◆ WHAT THE EXERCISE ASKS:
Tally the lines in the data below in which the word "distortion" occurs, then give only the total.

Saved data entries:
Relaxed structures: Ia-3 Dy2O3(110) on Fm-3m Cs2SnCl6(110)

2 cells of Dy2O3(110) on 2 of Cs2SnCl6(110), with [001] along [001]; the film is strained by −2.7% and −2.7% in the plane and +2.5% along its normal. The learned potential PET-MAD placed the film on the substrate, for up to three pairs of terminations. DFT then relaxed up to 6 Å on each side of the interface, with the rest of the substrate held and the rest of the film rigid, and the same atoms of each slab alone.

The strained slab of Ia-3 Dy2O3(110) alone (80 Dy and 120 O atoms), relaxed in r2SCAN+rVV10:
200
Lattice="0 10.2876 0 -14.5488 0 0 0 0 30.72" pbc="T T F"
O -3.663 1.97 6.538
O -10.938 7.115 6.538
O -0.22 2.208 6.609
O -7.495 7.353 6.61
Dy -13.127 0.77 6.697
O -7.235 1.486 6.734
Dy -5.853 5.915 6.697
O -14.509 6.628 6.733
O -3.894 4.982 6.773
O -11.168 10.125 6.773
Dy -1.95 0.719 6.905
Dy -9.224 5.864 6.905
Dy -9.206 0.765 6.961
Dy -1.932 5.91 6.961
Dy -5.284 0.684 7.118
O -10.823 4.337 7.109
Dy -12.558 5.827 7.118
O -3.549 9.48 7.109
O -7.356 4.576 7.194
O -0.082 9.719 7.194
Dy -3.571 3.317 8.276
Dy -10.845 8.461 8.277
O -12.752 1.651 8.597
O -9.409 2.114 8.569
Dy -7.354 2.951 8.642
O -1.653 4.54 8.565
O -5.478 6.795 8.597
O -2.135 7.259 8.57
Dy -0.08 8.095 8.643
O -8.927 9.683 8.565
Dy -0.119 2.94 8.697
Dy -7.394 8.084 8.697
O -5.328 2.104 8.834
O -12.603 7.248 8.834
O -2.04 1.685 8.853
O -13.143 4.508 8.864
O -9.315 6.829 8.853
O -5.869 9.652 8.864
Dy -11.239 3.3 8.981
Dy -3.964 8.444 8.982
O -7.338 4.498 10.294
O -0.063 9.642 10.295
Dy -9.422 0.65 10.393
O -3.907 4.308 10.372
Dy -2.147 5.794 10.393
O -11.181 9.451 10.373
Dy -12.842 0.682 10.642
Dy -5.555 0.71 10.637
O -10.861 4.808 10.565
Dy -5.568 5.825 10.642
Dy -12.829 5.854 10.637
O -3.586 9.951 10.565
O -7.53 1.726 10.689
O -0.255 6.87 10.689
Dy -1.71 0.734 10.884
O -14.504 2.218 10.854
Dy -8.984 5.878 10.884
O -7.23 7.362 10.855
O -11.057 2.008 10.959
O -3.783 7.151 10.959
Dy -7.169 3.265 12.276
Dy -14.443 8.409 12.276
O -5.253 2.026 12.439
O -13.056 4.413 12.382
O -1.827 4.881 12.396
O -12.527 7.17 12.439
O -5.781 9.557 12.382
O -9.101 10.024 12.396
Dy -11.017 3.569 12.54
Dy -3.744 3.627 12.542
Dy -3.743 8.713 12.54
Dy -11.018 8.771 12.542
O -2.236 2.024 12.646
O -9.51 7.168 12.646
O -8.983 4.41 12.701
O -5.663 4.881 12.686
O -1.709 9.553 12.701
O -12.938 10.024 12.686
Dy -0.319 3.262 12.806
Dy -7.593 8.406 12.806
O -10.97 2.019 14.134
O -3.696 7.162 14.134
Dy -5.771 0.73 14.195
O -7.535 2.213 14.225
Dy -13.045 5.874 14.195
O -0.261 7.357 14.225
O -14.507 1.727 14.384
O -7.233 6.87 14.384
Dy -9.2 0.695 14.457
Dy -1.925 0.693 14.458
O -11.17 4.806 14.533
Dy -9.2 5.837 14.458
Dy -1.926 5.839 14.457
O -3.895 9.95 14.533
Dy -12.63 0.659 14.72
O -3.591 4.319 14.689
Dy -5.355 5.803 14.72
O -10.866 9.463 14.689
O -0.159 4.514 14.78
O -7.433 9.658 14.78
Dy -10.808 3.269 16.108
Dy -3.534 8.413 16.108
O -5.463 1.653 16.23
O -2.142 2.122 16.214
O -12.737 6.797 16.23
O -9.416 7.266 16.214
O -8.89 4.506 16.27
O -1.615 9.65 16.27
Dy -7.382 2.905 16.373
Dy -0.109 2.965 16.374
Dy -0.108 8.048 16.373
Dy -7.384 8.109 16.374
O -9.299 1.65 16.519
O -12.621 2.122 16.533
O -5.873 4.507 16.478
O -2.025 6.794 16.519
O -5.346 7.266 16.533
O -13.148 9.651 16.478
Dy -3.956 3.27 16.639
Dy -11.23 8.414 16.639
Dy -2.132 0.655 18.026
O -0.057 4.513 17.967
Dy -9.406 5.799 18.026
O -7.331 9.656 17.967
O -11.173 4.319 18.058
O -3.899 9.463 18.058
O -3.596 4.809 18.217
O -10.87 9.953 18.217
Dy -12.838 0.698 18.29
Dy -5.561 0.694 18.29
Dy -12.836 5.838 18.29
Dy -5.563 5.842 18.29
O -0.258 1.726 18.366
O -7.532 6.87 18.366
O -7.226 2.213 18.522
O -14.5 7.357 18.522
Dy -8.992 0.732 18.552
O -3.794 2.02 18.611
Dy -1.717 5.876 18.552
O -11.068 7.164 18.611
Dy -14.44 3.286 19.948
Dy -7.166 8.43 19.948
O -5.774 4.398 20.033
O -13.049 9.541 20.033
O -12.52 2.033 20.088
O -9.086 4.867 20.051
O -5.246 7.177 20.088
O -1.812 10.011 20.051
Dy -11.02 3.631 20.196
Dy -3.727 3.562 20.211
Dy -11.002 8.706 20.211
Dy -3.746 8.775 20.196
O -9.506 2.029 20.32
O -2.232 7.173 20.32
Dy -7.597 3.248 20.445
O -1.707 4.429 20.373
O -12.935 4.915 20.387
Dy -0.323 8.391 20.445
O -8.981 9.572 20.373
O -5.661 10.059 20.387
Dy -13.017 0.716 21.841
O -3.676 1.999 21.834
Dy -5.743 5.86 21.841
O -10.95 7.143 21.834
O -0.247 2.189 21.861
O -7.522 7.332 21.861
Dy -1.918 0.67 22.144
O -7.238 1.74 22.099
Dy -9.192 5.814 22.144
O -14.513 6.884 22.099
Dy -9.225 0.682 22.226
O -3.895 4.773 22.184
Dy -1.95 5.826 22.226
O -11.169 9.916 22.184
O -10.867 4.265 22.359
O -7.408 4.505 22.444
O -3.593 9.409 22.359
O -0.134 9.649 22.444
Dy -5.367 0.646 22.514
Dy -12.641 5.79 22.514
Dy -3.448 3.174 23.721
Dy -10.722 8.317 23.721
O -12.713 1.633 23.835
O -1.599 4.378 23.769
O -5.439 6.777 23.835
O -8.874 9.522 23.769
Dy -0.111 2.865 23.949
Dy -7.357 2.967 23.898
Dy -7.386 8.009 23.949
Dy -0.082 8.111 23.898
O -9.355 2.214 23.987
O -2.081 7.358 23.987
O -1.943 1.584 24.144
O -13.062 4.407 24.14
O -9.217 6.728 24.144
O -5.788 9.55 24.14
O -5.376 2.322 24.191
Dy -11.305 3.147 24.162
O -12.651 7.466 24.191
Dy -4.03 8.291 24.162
...
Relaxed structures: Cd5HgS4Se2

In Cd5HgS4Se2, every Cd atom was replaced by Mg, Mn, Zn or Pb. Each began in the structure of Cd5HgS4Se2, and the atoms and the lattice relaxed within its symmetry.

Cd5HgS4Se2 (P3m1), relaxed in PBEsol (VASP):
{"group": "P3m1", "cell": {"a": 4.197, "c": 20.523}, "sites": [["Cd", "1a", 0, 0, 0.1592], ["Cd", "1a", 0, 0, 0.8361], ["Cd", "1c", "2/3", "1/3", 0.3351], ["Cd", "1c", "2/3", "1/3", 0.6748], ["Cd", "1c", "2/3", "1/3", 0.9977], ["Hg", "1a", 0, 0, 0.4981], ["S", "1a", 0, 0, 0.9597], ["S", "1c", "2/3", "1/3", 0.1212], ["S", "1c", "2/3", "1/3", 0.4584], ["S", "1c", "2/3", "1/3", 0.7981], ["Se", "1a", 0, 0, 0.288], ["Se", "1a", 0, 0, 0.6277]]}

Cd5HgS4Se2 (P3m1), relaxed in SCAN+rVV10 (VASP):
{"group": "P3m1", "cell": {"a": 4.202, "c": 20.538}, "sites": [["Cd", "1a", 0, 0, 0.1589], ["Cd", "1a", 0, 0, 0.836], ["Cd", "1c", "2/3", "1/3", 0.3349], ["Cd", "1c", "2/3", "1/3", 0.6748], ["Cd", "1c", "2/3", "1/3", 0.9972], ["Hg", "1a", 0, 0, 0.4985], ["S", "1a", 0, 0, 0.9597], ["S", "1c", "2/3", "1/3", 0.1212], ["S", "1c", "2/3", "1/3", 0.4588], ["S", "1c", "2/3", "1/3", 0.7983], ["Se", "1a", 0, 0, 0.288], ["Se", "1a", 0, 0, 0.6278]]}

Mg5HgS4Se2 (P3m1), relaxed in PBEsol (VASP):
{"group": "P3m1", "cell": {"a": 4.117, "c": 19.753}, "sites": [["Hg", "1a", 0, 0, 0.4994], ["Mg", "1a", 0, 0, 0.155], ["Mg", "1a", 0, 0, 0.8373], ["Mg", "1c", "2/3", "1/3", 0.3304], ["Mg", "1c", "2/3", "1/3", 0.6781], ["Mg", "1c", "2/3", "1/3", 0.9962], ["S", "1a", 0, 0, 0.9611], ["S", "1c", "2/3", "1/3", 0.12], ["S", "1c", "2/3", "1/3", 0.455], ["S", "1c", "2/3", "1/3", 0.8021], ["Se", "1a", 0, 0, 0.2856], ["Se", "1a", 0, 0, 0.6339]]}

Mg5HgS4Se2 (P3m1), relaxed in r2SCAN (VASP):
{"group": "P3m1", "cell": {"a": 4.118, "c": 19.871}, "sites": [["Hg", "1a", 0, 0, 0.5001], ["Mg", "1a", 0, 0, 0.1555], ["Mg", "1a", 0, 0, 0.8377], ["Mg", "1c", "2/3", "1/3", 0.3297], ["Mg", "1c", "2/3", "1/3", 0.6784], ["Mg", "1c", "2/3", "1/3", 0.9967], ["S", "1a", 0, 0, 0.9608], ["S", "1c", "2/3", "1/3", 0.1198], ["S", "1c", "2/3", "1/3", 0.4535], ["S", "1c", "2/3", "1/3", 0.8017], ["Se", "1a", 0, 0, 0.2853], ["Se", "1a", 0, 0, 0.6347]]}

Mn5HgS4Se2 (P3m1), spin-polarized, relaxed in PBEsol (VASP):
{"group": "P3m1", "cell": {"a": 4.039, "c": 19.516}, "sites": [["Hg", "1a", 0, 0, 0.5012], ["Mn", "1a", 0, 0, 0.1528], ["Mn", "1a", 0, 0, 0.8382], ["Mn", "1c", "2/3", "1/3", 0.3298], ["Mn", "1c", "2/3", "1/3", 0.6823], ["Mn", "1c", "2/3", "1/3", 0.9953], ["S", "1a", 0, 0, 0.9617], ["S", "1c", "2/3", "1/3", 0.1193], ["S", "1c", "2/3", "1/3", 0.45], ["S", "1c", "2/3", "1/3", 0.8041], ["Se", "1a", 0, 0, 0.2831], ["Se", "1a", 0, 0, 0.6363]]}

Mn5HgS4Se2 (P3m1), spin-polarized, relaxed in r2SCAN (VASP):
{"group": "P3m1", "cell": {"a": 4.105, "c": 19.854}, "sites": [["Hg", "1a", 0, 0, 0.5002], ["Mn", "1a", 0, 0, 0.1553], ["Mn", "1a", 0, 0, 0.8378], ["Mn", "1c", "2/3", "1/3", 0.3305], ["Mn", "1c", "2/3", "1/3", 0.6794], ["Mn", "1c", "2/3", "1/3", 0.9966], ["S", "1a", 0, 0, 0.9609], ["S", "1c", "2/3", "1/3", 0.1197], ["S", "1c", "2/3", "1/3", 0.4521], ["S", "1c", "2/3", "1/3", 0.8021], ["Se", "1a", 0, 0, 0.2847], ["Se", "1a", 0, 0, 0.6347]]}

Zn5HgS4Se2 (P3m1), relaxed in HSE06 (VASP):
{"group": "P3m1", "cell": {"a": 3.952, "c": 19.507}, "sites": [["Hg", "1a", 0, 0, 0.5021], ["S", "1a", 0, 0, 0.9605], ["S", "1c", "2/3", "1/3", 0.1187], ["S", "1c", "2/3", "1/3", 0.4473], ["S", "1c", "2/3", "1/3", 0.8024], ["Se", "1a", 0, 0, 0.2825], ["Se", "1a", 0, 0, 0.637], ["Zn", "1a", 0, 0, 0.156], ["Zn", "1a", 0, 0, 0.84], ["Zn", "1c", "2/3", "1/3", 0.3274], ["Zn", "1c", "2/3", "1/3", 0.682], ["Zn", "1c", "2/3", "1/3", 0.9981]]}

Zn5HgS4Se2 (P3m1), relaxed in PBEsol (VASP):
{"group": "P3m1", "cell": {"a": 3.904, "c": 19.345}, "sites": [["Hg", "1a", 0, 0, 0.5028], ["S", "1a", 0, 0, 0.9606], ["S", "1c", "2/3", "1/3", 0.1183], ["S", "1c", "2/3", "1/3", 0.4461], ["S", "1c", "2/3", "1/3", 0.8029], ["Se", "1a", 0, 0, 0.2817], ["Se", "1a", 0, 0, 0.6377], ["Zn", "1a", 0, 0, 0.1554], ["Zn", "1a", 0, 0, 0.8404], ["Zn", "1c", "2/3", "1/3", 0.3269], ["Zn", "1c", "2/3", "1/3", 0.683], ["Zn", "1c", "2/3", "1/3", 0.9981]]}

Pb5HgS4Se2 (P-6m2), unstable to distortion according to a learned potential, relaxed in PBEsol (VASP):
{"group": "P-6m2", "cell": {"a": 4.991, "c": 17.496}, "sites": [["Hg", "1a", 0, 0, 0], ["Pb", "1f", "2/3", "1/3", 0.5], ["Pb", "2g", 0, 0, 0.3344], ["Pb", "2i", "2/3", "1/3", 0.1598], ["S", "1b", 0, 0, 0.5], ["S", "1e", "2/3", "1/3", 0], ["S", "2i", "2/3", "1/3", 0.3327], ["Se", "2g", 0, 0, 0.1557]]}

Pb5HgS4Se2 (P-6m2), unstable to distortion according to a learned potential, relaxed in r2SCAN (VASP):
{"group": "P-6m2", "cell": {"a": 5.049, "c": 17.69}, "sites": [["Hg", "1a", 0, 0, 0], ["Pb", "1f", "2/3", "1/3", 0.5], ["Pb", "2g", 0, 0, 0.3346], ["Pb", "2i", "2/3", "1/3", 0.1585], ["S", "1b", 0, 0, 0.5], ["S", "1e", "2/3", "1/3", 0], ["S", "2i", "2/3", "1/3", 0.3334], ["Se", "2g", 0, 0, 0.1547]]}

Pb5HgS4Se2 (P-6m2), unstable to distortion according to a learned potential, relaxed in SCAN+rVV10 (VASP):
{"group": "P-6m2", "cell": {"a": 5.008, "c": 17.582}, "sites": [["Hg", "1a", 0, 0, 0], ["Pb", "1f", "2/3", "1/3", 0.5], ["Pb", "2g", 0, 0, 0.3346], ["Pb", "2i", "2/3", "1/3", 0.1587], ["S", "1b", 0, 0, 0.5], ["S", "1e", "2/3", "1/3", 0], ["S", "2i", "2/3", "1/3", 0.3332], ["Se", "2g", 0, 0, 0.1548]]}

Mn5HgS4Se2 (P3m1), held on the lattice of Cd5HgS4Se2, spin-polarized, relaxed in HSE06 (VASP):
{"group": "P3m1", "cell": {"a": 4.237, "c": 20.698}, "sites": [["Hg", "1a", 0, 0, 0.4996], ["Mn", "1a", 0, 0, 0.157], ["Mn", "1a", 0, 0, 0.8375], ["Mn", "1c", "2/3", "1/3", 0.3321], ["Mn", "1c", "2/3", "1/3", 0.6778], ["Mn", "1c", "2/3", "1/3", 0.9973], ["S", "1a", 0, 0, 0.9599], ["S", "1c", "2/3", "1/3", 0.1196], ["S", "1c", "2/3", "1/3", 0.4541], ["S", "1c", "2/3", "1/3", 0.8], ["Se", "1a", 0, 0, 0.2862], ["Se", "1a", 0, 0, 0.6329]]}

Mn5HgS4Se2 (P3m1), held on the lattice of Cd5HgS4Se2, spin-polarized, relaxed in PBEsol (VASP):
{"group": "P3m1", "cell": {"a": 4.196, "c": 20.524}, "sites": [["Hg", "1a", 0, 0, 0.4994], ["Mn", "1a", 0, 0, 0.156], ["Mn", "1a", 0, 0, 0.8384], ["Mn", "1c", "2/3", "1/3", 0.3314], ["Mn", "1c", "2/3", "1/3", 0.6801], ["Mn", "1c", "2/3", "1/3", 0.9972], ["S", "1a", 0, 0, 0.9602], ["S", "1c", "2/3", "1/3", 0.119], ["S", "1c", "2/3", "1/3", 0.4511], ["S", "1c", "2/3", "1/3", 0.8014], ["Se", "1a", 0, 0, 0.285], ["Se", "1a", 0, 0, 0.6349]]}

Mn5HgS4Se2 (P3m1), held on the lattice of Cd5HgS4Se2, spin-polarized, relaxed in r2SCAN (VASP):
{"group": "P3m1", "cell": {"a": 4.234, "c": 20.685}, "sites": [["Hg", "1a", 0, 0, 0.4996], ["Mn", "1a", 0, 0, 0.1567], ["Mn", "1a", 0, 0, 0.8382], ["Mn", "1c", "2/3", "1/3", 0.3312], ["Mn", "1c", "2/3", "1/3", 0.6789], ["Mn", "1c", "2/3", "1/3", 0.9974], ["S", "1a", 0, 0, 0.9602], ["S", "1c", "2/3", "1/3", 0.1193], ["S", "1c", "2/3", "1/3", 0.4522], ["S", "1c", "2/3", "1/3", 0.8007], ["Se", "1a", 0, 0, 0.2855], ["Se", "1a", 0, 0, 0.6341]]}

◆ RESULT BELOW:
3